Several years back a brilliant play by Yasmina Reza was making the rounds of theatres all over the world. Its title was Art, and it was about a man who had purchased a wonderful modernist painting, hung it on a wall, and invited two friends over to admire his discovery. What they saw was a framed canvas painted completely white. What the audience saw was a comic dissertation on the nature of art as the friends tried to make the painting's owner aware that the emperor wore no clothes.

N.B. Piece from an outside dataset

formula	system	theory	remark	result
neutral hydrolysis of the Si-N bond in the silicon oxynitride cluster model Si(OSiH3)3-NHSiH3 in water	extra explicit H2O: 3, medium: pure water, mechanism: associative	ωB97M-V/SMD//B3LYP-D4	this method missed its lab check	Gibbs energy of the reactant complex relative to the separated reactants (25 °C) 26.2 kJ/mol; Gibbs energy of the first transition state relative to the separated reactants (Si-O forms, 25 °C) 48.1 kJ/mol; Gibbs energy of the first intermediate relative to the separated reactants (adduct, 25 °C) 45.1 kJ/mol; Gibbs energy of the second transition state relative to the separated reactants (H transfer, 25 °C) 81.1 kJ/mol; Gibbs energy of the second intermediate relative to the separated reactants (adduct, 25 °C) 80.8 kJ/mol; Gibbs energy of the third intermediate relative to the separated reactants (adduct, 25 °C) 23.7 kJ/mol
Ge(GeH3)3–OH + HCl reaction in water (Ge–O cleavage, cluster model of Ge)	3 additional explicit water molecules, 1 M preassociated etchant, direct pathway without adduct formation	r2SCAN-D4/SMD//B3LYP-D4	this method missed its lab check	Gibbs energy of the reactant complex relative to the separated reactants (25 °C) 9.3 kJ/mol; Gibbs energy of the transition state relative to the separated reactants (Ge-Cl forms, Ge-O breaks and 2 H transfers, 25 °C) 28.0 kJ/mol; Gibbs energy of the product complex relative to the separated reactants (25 °C) -3.2 kJ/mol
Si–O bond scission in Si(CH3)3–OSiH3 (low-k SiCOH cluster model) by HF together with H3O⁺ in water	3 additional explicit water molecules, 1 M preassociated etchant, direct pathway without adduct formation	LC-ωPBE-D3(BJ)/SMD//B3LYP-D4	this method missed its lab check	Gibbs energy of the reactant complex relative to the separated reactants (25 °C) 23.2 kJ/mol; Gibbs energy of the transition state relative to the separated reactants (Si-F forms, Si-O breaks and 3 H transfers, 25 °C) 83.8 kJ/mol; Gibbs energy of the product complex relative to the separated reactants (25 °C) 14.2 kJ/mol
Ge–Si bond cleavage in Ge(GeH3)2(OH)-SiH3 (a cluster model of SiGe) by F⁻ in aqueous solution	with 3 extra water molecules treated explicitly, 1 mol L⁻¹ etchant, direct pathway involving no adduct	LC-ωPBE-D3(BJ)/SMD//B3LYP-D4	this method missed its lab check	Gibbs energy of the reactant complex relative to the separated reactants (25 °C) 29.0 kJ/mol; Gibbs energy of the intermediate relative to the separated reactants (with the bond broken and a new group on the center, 25 °C) 152.9 kJ/mol; Gibbs energy of the second transition state relative to the separated reactants (H transfer, 25 °C) 155.8 kJ/mol; Gibbs energy of the product complex relative to the separated reactants (25 °C) 49.8 kJ/mol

Herb and Dorothy Vogel have become celebrated as passionate collectors of modern art. On one of the walls of their cramped Manhattan apartment, filled with books and boxes and cats and fish and turtles and sculptures and mobiles and drawings and paintings, there are two framed canvases painted completely white. As Dorothy's sister-in-law comments in the documentary, Herb and Dorothy, now available on DVD, it looks like a polar bear walking in a snow storm. A comment, she adds, Dorothy didn't much care for, and more than likely Herb didn't either.
Because where a sister-in-law and perhaps you and I could see nothing but a white canvas, Herb and Dorothy could see art. And they could see it in the '60s and the '70s, early on in a period when they were among the very few who could.
What Magumi Sasaki's film illustrates is how two people with some knowledge and a great deal of passion who know what they like and are prepared to go after it can still, even in these inflated times, find a way to do great things. On the surface, the Vogels would seem unlikely candidates for celebrity in the sophisticated environment of the art gallery, the museum, and the pricey auction house. Tiny, munchkin-like cherubs now grown old and, at least in Herb's case, somewhat feeble, they would seem out of place at art show openings among the 'beautiful' people. He was a postal worker; she a librarian. They both look like they'd be more at home in front of a television set with a glass of tea or a bowl of chicken soup. But that would be a stereotypical cliché and if there is one thing the Vogels are not, it is cliché.